Color Accuracy and Gamma
Color space and screen uniformity
We start our tests by measuring color space and screen uniformity. Uncalibrated performance means the out-of-the-box settings a monitor ships with. Calibrated performance is what results after the monitor has been put through our DataColor Spyder calibration process. Our aim with calibration is to be at a Gamma of 2.2 with a target 6500k color temperature and a 90cd/m2 brightness. Luminance is candela per square meter (cd/m2) also described as 'nits'.
The Asus RoG Swift PG27UQ has is a truly proper HDR panel and meets the requirement of a larger color space. By default, however, the screen is in sRGB (Racing) mode. If you want a wider color range, you will have to activate it yourself in the OSD menu.
Most software, however, can not deal with a wide gamut range, which makes colors appear very saturated. We measured the screen in both modes for color space testing, and show where relevant of both results.
For our first baseline test in the default gamut (sRGB) mode, we reach 99% of the sRGB color gamut, which is really good. But as explained, we can enable a wide color range in the monitor, so we do that and measure again.

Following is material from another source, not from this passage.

Calculated properties

r²SCAN+rVV10//rev-vdW-DF2 predicts that the step Al(CH3)(ad) + H(ad) → CH4(ad) + Al(ad) on the Mo (321) facet (remark: this method puts whole depositions too far uphill) has a ΔE_rxn (species adsorbed separately) of 0.54 eV. optB88-vdW//rev-vdW-DF2 gives BH2F* → BHF* + H* on W(110) (remark: not checked against measurements) a ΔE_rxn (species adsorbed separately) of -0.33 eV. optB88-vdW//rev-vdW-DF2 predicts that MoO(OH)Cl(ad) → Mo(OH)Cl(ad) + O(ad) on β-Mo2N(001) (Mo/N-terminated) (remark: this method puts whole depositions too far uphill) has a ΔE_rxn (species adsorbed separately) of 0.61 eV. RPBE//rev-vdW-DF2 gives the reaction CH3C(C)OH* → CH2C(C)OH* + H* on Ir(211) (remark: not checked against measurements) a ΔE_rxn (species adsorbed separately) of -0.03 eV. rev-vdW-DF2 gives the reaction CH3OH* → CH2OH* + H* on Si-terminated hexagonal MoSi2(10-11) (remark: not checked against measurements; the surface itself rearranges) a ΔE_rxn (species adsorbed separately) of -0.20 eV. rev-vdW-DF2//r²SCAN+rVV10 predicts that the reaction N-[C2H6ClSi]* + HfCl4 → N-HfCl3* + [C2H6ClSi]Cl at a full inhibitor layer of dichlorodimethylsilane (bound by SiMe2Cl2 + H* → SiC2H6Cl* + HCl; 2.6 per nm²), less one molecule per cell, on a-Si3N4 with an areal density of 4.3 per nm² for NH2 and 4.3 per nm² for NH (1.16 nm² cell) (remark: not checked against measurements; its edge-sharing tetrahedra may be unusually reactive; one patch of a glass that a learned potential made; the slab has a lower form) has an overall reaction energy, separated reactants to separated products of 0.57 eV. RPBE//rev-vdW-DF2 predicts that the reaction cyclo[CCHCH2CH(O)CHCH]* → cyclo[CCHCHCH(O)CHCH]* + H* on Ru(10-15) (remark: not checked against measurements) has a ΔE_rxn (species adsorbed separately) of -0.58 eV. rev-vdW-DF2//r²SCAN+rVV10 gives the reaction [C2H3O2]* + RuCpEt(CO)2 → [C2H3O2]Ru(C5H5)Et(CO)* + CO (RuCpEt(CO)2 = dicarbonyl(cyclopentadienyl)(ethyl)ruthenium) at a full inhibitor layer of acetic acid (bound by AcOH + OH* → C2H3O2* + H2O; 0.7 per nm²) on methylated amorphous SiO2 (a model of SiOCH), with 2.8 Si-CH3 and 1.4 OH per nm² (1.45 nm² cell) (remark: not checked against measurements; one patch of a glass that a learned potential made; the slab may have a lower form) an adsorbed-product state energy with respect to the isolated reactants of 1.43 eV and an overall reaction energy, separated reactants to separated products of 1.64 eV. RPBE//rev-vdW-DF2 gives SiI(CH3)3(ads) → SiI(CH3)2(ads) + CH3(ads) on Cu(111) (remark: not checked against measurements; an adsorbate has partly split) a ΔE_rxn (species adsorbed separately) of 0.85 eV. ωB97M-V//r²SCAN+rVV10 predicts that the etch step *TiF2 + *O + HF(g) + HF(g) → *TiF2-F + *O-H + HF(g) (HF splitting its H-F bond over TiF2 and O, with a second HF as the proton's relay) on fluorinated rutile TiO2(110), with 5.2 terminal F and 5.2 bridging F per nm² (at a site where one Ti atom starts bonded to O at 1.86, O at 1.90, O at 1.90, O at 2.02, F at 1.97, F at 1.97 Å, 1.15 nm² cell) (remark: not checked against measurements; other bonds change too; sensitive to the slab's thickness; the surface is metastable, as it has a lower form) has an energy of the separated products relative to the separated reactants, at the most favourable site found of -1.05 eV. rev-vdW-DF2//r²SCAN+rVV10 gives the reaction N-H* + Ru(EtCp)2 → N-Ru(EtCp)* + EtCpH (Ru(EtCp)2 = bis(ethylcyclopentadienyl)ruthenium) on (3 NH2 + 1 NH3) per 4 top Al atoms on AlN(0001) (1.00 nm² cell) (remark: not checked against measurements; the gaseous product is hardly bound there; the polar slab has an unscreened field) an adsorbed-product state energy with respect to the isolated reactants of 2.70 eV. rev-vdW-DF2 predicts that the reaction AlClF2* → AlClF* + F* on Al-terminated γ-TiAl(110) (remark: this method puts whole depositions too far uphill) has a ΔE_rxn (species adsorbed separately) of 0.45 eV.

In wide color gamut mode we reach 100% of sRGB, however, you can see we're much wider than that, that's easily 125% of sRGB.
So once we measure wide color gamut and test/compare with an AdobeRGB gamut, we retreive a 98% of AdobeRGB (!). To get you an idea, the AdobeRGB color space is very comparable to a DCI-P3 gamut, the green point is slightly different, the reds even better - but the measurement results show that the covered color space is hugely larger than sRGB. Very nice, very impressive.
Gamma
These monitors come factory calibrated for you, the next tests will back that fact. The average gamma value is also good with a measured deviation of 0.01 from 2.2
Gamma uncalibrated was spot on at 2.2, there is an allowance deviation of 10%, that is near perfect. This is the monitor untouched out of the box. And of course, you can alter and tweak anything to your liking yourself.
For a factory-calibrated monitor, the color accuracy should be really good out of the box, with a 0.00 average delta that is just a perfect score. That's a scary a one-off we assume.